Each entry should be written out again exactly, so that nothing is lost.
[Opening Source records section]
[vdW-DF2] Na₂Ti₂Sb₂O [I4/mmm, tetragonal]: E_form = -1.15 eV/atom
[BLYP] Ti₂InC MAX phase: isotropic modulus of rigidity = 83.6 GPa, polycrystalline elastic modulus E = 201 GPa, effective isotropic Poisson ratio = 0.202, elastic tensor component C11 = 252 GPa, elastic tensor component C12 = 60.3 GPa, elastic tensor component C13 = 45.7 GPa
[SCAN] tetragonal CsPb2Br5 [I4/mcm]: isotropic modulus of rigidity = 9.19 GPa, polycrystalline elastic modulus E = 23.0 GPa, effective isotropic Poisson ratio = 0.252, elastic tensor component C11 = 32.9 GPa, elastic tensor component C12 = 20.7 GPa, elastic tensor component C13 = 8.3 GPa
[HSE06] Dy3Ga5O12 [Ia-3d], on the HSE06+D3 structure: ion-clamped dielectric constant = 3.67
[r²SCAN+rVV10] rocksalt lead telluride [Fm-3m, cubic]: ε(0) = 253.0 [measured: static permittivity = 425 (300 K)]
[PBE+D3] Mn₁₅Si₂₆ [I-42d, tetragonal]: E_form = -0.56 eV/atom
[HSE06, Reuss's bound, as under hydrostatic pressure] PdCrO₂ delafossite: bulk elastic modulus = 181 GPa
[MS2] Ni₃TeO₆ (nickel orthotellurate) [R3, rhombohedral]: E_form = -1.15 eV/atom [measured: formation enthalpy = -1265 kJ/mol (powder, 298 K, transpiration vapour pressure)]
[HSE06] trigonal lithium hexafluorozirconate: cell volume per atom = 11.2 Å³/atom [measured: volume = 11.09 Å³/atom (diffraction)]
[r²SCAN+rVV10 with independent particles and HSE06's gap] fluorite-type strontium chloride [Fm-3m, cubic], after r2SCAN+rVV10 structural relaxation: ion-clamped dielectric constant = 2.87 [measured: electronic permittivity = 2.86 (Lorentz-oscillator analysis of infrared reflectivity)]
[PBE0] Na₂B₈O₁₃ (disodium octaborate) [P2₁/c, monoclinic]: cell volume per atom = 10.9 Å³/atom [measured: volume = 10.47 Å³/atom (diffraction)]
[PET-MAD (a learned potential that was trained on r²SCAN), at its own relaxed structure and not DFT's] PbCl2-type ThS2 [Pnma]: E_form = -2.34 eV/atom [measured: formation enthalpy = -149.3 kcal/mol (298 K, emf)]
[Closing Source records section]
Finished exercise:
[vdW-DF2] Na₂Ti₂Sb₂O [I4/mmm, tetragonal]: E_form = -1.15 eV/atom
[BLYP] Ti₂InC MAX phase: isotropic modulus of rigidity = 83.6 GPa, polycrystalline elastic modulus E = 201 GPa, effective isotropic Poisson ratio = 0.202, elastic tensor component C11 = 252 GPa, elastic tensor component C12 = 60.3 GPa, elastic tensor component C13 = 45.7 GPa
[SCAN] tetragonal CsPb2Br5 [I4/mcm]: isotropic modulus of rigidity = 9.19 GPa, polycrystalline elastic modulus E = 23.0 GPa, effective isotropic Poisson ratio = 0.252, elastic tensor component C11 = 32.9 GPa, elastic tensor component C12 = 20.7 GPa, elastic tensor component C13 = 8.3 GPa
[HSE06] Dy3Ga5O12 [Ia-3d], on the HSE06+D3 structure: ion-clamped dielectric constant = 3.67
[r²SCAN+rVV10] rocksalt lead telluride [Fm-3m, cubic]: ε(0) = 253.0 [measured: static permittivity = 425 (300 K)]
[PBE+D3] Mn₁₅Si₂₆ [I-42d, tetragonal]: E_form = -0.56 eV/atom
[HSE06, Reuss's bound, as under hydrostatic pressure] PdCrO₂ delafossite: bulk elastic modulus = 181 GPa
[MS2] Ni₃TeO₆ (nickel orthotellurate) [R3, rhombohedral]: E_form = -1.15 eV/atom [measured: formation enthalpy = -1265 kJ/mol (powder, 298 K, transpiration vapour pressure)]
[HSE06] trigonal lithium hexafluorozirconate: cell volume per atom = 11.2 Å³/atom [measured: volume = 11.09 Å³/atom (diffraction)]
[r²SCAN+rVV10 with independent particles and HSE06's gap] fluorite-type strontium chloride [Fm-3m, cubic], after r2SCAN+rVV10 structural relaxation: ion-clamped dielectric constant = 2.87 [measured: electronic permittivity = 2.86 (Lorentz-oscillator analysis of infrared reflectivity)]
[PBE0] Na₂B₈O₁₃ (disodium octaborate) [P2₁/c, monoclinic]: cell volume per atom = 10.9 Å³/atom [measured: volume = 10.47 Å³/atom (diffraction)]
[PET-MAD (a learned potential that was trained on r²SCAN), at its own relaxed structure and not DFT's] PbCl2-type ThS2 [Pnma]: E_form = -2.34 eV/atom [measured: formation enthalpy = -149.3 kcal/mol (298 K, emf)]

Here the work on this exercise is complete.